A word on #death

There comes a point in one's life where the people whom we grew up admiring begin to die, leaving a great chasm in the world. This is awful enough to deal with without having anything so annoying as feelings getting in the way of personal equanimity. 

And then, possibly even more horribly, there comes a time in one's life when the people whom we grew up with or the people who are in our same age group begin to die. I have had the disagreeable business of having to watch colleagues only a few years my senior perish without warning, though premonition would not soften the blow.
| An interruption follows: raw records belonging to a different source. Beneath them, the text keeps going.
Crystal	Symmetry	Case	Functional	Remark	Result
amorphous silicon zirconium germanium oxide (Zr/(Si+Zr+Ge) = 0.33, Ge/(Si+Zr+Ge) = 0.1)	-	-	ML-r2SCAN+rVV10	a learned potential made the glass	Young's modulus 72 GPa
amorphous As46Ge19Se35	-	-	ML-r2SCAN meta-GGA	a learned potential made the glass	static dielectric constant 13
NaAsS2	C2/c, No. 15	As monovacancy (V_As), growth conditions giving the lowest defect formation energy	ML-r2SCAN with HSE06 band edges	further charges may be stable	formation energy with Fermi level in mid gap 0.7 eV
Fe2CuAg3Pd6	Cmmm	-	ML-r2SCAN meta-GGA	-	shear modulus 50 GPa
In2Te5	Cc, No. 9	Cu interstitial (Cu_i)	an ML model of the study of a defect (r2SCAN+rVV10, against HSE06's band edges)	further charges may be stable	defect's formation energy in mid-gap, under the growth that favours it 0.7 eV
MgCdCu4O6	Fdd2, No. 43	-	ML-r2SCAN meta-GGA	-	mean linear thermal expansion at 300 K 8 ppm/K
Ca3P6O6N8	P-3, No. 147	-	ML-r2SCAN meta-GGA	-	hole mass 1.5 m_e
BiMnF5(011) surface	C2/c, No. 15	from the bulk band edges	ML-r2SCAN+U	-	ionization potential 6.2 eV
β-Al0.75In0.5Ga0.75O3/β-Al0.75Ga1.25O3 on β-Al0.75Ga1.25O3(010)	-	-	an ML model of a dielectric-dependent hybrid with spin–orbit coupling	this method failed a lab check	electron barrier from the first layer into the second 0.9 eV
Ce2Au4Mg3Si	P-4m2, No. 115	-	ML-r2SCAN meta-GGA	-	plasma frequency 3.2 eV
Cs24O7Te4	Pm, No. 6	-	ML-r2SCAN meta-GGA	-	shear modulus 4.8 GPa
K2BaCeSe4	P2/m, No. 10	-	ML-r2SCAN+rVV10	-	mean electron effective mass 31 electron masses
CuS2P3	Imm2	(010) surface	ML-r2SCAN meta-GGA	-	surface energy 0.2 J/m²
amorphous La0.64Hf0.28Ta0.08Ox	-	-	ML-r2SCAN+rVV10	a learned potential made the glass	formation energy -3.7 eV/atom
O15Sn	P-6m2	-	ML-r2SCAN meta-GGA	-	plasma frequency 1.0 eV
AgZn2InO4	P21/m	Zn vacancy, in the growth that favours it most	ML-r2SCAN+rVV10 with HSE06 band edges	further charges may be stable	formation energy with Fermi level in mid gap 3.4 eV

Ti2Ni2Si3 (space group Cmcm, orthorhombic) by ML-r2SCAN meta-GGA → stiffness matrix element C11 282 GPa
Co2Te2SeS (space group Pmn21, orthorhombic) by ML-r2SCAN meta-GGA → stiffness matrix element C11 141 GPa
Y4PTe2Se (space group P2/m, monoclinic) by ML-r2SCAN+rVV10 → stiffness matrix element C11 135 GPa
ZrMn2B4 (space group P321, trigonal) by ML-r2SCAN meta-GGA → stiffness matrix element C11 466 GPa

Within ML-DFT-r2SCAN, YCdC (space group C2/m) is found to have an E of 74 GPa.
Co5B2 (space group Cmmm) was studied in ML-DFT-r2SCAN, where its E equals 292 GPa.
ScHf4Si4N11 (space group P63/mmc) was studied in ML-DFT-r2SCAN, where its E equals 251 GPa.
Zr5PtSb3 (space group P63/mcm) was studied in ML-DFT-PBEsol, where its E equals 163 GPa.
Sn6Se5S (space group C2/m) was studied in ML-r2SCAN+rVV10, where its E equals 79 GPa.
LiAl2InGe5Se6 (space group Cm) was studied in ML-r2SCAN+rVV10, where its E equals 54 GPa.
Within ML-DFT-r2SCAN, Os2Cu2In (space group P4/mbm) is found to have an E of 199 GPa.
Within ML-DFT-r2SCAN, Sc5Si3 (space group Pnma) is found to have an E of 149 GPa.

A fitted model's guesses.

compound; symmetry; theory; enthalpy of formation [eV per atom]
Co7Ni29Pt3W9; I4/mmm; ML-r2SCAN; -0.04
Li₅P₄; C2/m, monoclinic; ML-r2SCAN; -0.62
CdSnO3; C2/c; ML-r2SCAN; -1.60
TlAg₂GaS₄; I4̄, tetragonal; ML-r2SCAN; -0.42
Cu2CdSnS4; I-4; ML-r2SCAN+rVV10; -0.52
Ba₁₂AuTa₇N₃₂; P1, triclinic; ML-HSE06; -0.74
La₃Ga₂; I4/mmm, tetragonal; ML-r2SCAN; -0.50
Ba₂PbNpO₆; C2/m, monoclinic; ML-r2SCAN; -2.82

Estimates, from a fitted model

For each compound: ML-estimated elastic constant C44 [GPa]; ML-estimated volume modulus [GPa]; ML-estimated thermal conductivity k [W/(cm K)]; ML-estimated θ_D [K]
intermetallic Cu0.1Ni0.9Sn (Pm-3m), 59, 120, 0.435, 304
Si2Bi2O7, 47.2, 72, 0.0225, 362
intermetallic YbMn2, 43.8, 67, 0.0428, 260
cobalt lead fluoride Co0.2Pb0.8F2, 23.6, 57, 0.0095, 239
molybdenum ruthenium silicide Mo4.75Ru0.25Si3, 115, 250, 0.140, 550
Si2Pt, 64, 170, 0.301, 361
Si0.04Ge0.96, 61, 75, 0.155, 369
ordered Cs0.5Rb0.5Cl, 5.6, 17, 0.0092, 165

I am now realizing that I am entering this time, the dreadful gateway of existence, the one that leads to watching the ebb and flow of time, the great rote and sussuration of life and death, and being able to do nothing but welter in misery and pine over the dregs of hideous mortality. Death is an unaccountable business, one that robs the living of the peace we believe to be --perhaps mistakenly-- our birthright, one which asks the living to pay for the departed in the currency of feelings, leaving us to wallow in emotional debt. There is a loneliness about behind left behind as is there a thrill of horror for what lies beyond. The sum total of living is to sacrifice peace in favour of finding it, which makes little sense at all. I often wonder if the dead know we grieve for them, as the penury of pity only disconcerts ourselves. It is poor comfort, the business of mourning, for what is there really to mourn about excepting our own desire for reconciliation, something which no one, not even the dead, can furnish?

I have had enough death for one year. Nobody else I know is allowed to die until I go first. Then I might leave all of you with the same unquietness an old colleague has just left me.